The first sub-session was a dialogue on the takeaways for Africa from COP27, which took place from November 6th to 18th 2022 in Egypt. Panellists Adriana Zacarias Farah (Senior Programme Manager, Head of GO4SDGs, Deputy Head of 10YFP Secretariat, United Nations Environment Programme) and Davinah Milenge (Principal Programme Coordinator, African Development Bank) shared their highlights from this year’s COP27. They spoke about climate adaptation as being the most cost-effective approach and that investing in CE is also about adaptation. Since 30% of all greenhouse gas emissions (GHG) come from food systems – involving manufacturing, processing, transportation, retail and food waste - this is a key area in which climate and circularity are interconnected.

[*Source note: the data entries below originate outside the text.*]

# Machine-learning estimates (not calculations)

## Ge0.25Si0.49S0.26 glass
ML-r2SCAN+rVV10 results
remark: a learned potential made the glass
formation energy per atom: -0.08 eV atom⁻¹

## Sn0.58Hf0.24Al0.09In0.09O1.91 glass
ML-r2SCAN+rVV10 results
remark: a learned potential made the glass
formation energy per atom: -2.34 eV atom⁻¹

## W0.5Al0.41Ge0.09O2.295 glass
ML-r2SCAN+rVV10 results
remark: a learned potential made the glass
formation energy per atom: -2.48 eV atom⁻¹

## Hf0.58Ta0.42O2.21 glass
ML-r2SCAN+rVV10 results
remark: a learned potential made the glass
formation energy per atom: -3.42 eV atom⁻¹

## non-crystalline Co0.81Fe0.11B0.08
ML-r²SCAN results
remark: a learned potential made the glass
formation energy per atom: 0.08 eV atom⁻¹

## Si0.17Sb0.47Te0.36 glass
ML-r2SCAN+rVV10 results
remark: a learned potential made the glass
formation energy per atom: 0.08 eV atom⁻¹

## amorphous La75Co8B17
ML-r²SCAN results
remark: a learned potential made the glass
formation energy per atom: -0.02 eV atom⁻¹

## As0.25Te0.12Se0.47S0.16 glass
ML-r2SCAN+rVV10 results
remark: a learned potential made the glass
formation energy per atom: 0.02 eV atom⁻¹

## HfLaOxNy glass (Hf:La = 72:28, O:N = 50:50)
ML-r2SCAN+rVV10 results
remark: a learned potential made the glass
formation energy per atom: -2.70 eV atom⁻¹

## Ge0.34Si0.32Al0.22Bi0.12O1.83 glass
ML-r2SCAN+rVV10 results
remark: a learned potential made the glass
formation energy per atom: -2.39 eV atom⁻¹

## Ge–As–Te glass (25 at.% Ge, 50 at.% As and 25 at.% Te)
ML-r2SCAN+rVV10 results
remark: a learned potential made the glass
formation energy per atom: 0.09 eV atom⁻¹

## Fe0.42Co0.09B0.49 glass
ML-r²SCAN results
remark: a learned potential made the glass
formation energy per atom: -0.02 eV atom⁻¹

## non-crystalline Zr0.45Ni0.3B0.18P0.07
ML-r²SCAN results
remark: a learned potential made the glass
formation energy per atom: -0.48 eV atom⁻¹

## ZrLaOxNy glass (Zr:La = 54:46, O:N = 85:15)
ML-r2SCAN+rVV10 results
remark: a learned potential made the glass
formation energy per atom: -3.38 eV atom⁻¹

## Ba0.4La0.36Si0.24O1.42 glass
ML-r2SCAN+rVV10 results
remark: a learned potential made the glass
formation energy per atom: -3.37 eV atom⁻¹

## SiPOxNy glass (Si:P = 95:5, O:N = 84:16)
ML-r2SCAN+rVV10 results
remark: a learned potential made the glass
formation energy per atom: -2.56 eV atom⁻¹

## amorphous Sb14Ag75Te11
ML-r2SCAN+rVV10 results
remark: a learned potential made the glass
formation energy per atom: 0.06 eV atom⁻¹

## Sc0.5Zr0.33Zn0.17O1.58 glass
ML-r2SCAN+rVV10 results
remark: a learned potential made the glass
formation energy per atom: -3.45 eV atom⁻¹

## Sn0.47Ga0.42Ca0.11O1.68 glass
ML-r2SCAN+rVV10 results
remark: a learned potential made the glass
formation energy per atom: -1.97 eV atom⁻¹

## Hf0.4B0.56N0.04 glass
ML-r²SCAN results
remark: a learned potential made the glass
formation energy per atom: -0.61 eV atom⁻¹

## In0.75Ga0.11Zn0.09Sn0.05O1.48 glass
ML-r2SCAN+rVV10 results
remark: a learned potential made the glass
formation energy per atom: -1.78 eV atom⁻¹

## Si0.04Te0.58S0.38 glass
ML-r2SCAN+rVV10 results
remark: a learned potential made the glass
formation energy per atom: 0.04 eV atom⁻¹

## Si0.43Ti0.32La0.13Al0.12O1.875 glass
ML-r2SCAN+rVV10 results
remark: a learned potential made the glass
formation energy per atom: -3.21 eV atom⁻¹

## non-crystalline Mo0.39Cu0.31Al0.3
ML-r²SCAN results
remark: a learned potential made the glass
formation energy per atom: 0.05 eV atom⁻¹

## In0.61Mg0.16Sn0.15Ga0.08O1.495 glass
ML-r2SCAN+rVV10 results
remark: a learned potential made the glass
formation energy per atom: -1.93 eV atom⁻¹

## non-crystalline Co0.51Fe0.21B0.28
ML-r²SCAN results
remark: a learned potential made the glass
formation energy per atom: -0.02 eV atom⁻¹

## CaZrLaOxNy glass (Ca:Zr:La = 50:34:16, O:N = 71:29)
ML-r2SCAN+rVV10 results
remark: a learned potential made the glass
formation energy per atom: -2.80 eV atom⁻¹

## Ge0.21Se0.48S0.31 glass
ML-r2SCAN+rVV10 results
remark: a learned potential made the glass
formation energy per atom: -0.12 eV atom⁻¹

## amorphous Si45Mo37Y18 oxynitride with 18% N
ML-r2SCAN+rVV10 results
remark: a learned potential made the glass
formation energy per atom: -2.60 eV atom⁻¹

## amorphous Si52Pt33Zr15 oxide
ML-r2SCAN+rVV10 results
remark: a learned potential made the glass
formation energy per atom: -2.60 eV atom⁻¹

## amorphous Co59La33Ta8 oxide
ML-r2SCAN+rVV10 results
remark: a learned potential made the glass
formation energy per atom: -2.63 eV atom⁻¹

## SiBZrOxNy glass (Si:B:Zr = 82:11:7, O:N = 72:28)
ML-r2SCAN+rVV10 results
remark: a learned potential made the glass
formation energy per atom: -2.35 eV atom⁻¹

They also highlighted how we must think about nutrition and food insecurity, another area where we must adopt a circular approach within food systems. Adaptation is the most important word for the coming years in the context of circularity. The panellists also highlighted how the past COP27 was an African one, not in terms of location but because of the key issues discussed during the event. The two panellists argued how we need solutions to find an open door for smaller businesses and the grassroots and youth entrepreneurs who want CE initiatives to be less donor-funded and more shareholder-funded. They stressed the fact that we have a limited time to tackle climate change. This closing window means that CE has a real chance of being increasingly implemented in diverse sectors and creating long-lasting sustainable change. By focusing CE efforts on sectors such as construction, food, electronics, and mobility their carbon footprints can be reduced by 50%.
The second sub-session saw the participation of Kari Herlevi (Head of the Global Collaboration Unit for Sustainability Solutions, The Finnish Innovation Fund Sitra) and Maxwell Gomera (Resident Representative, United Nations Development Programme UNDP). The session was a dialogue on CE as a tool for adaptation and biodiversity in the African context. Amongst other factors, the panellists mentioned that we need sufficient resources for continued production as well as CE approaches for environmental solutions. The development choices we make now are important for the future of developing countries. In that context, what's important is how we can finance needed technological solutions and ensure that these are available and easily accessible. For this to happen it is paramount that we have a common reference point on what the most pressing issues at hand are.
The panellists stressed the fact that farmers, who are simply trying to make a living, are not being unreasonable when they demand changes in food policies. The transformations already happening in the food sector around the world are increasing and by adopting a CE we can safeguard the hopes and dreams of generations to come.
The closing remarks of the event were given by Her Excellency Jeanne d’Arc Mujawamariya (Minister of Environment, Ministry of Environment, Rwanda). She stressed the importance of having conversations around CE. She argued that in all corners of the world we have a diverse ecosystem. The degradation of natural resources is detrimental to worldwide well-being. To counter the unthinkable scenarios we must adapt CE in policies and strategies. We have a unique opportunity to apply the advancements and decisions achieved in COP27 through CE efforts. She also added that by pairing CE with climate action and circular solutions, there is a huge potential for green job creation. She called for all stakeholders to work together and be at the table to make evidence-based decisions towards a more circular economy as well as ensure collaboration across borders.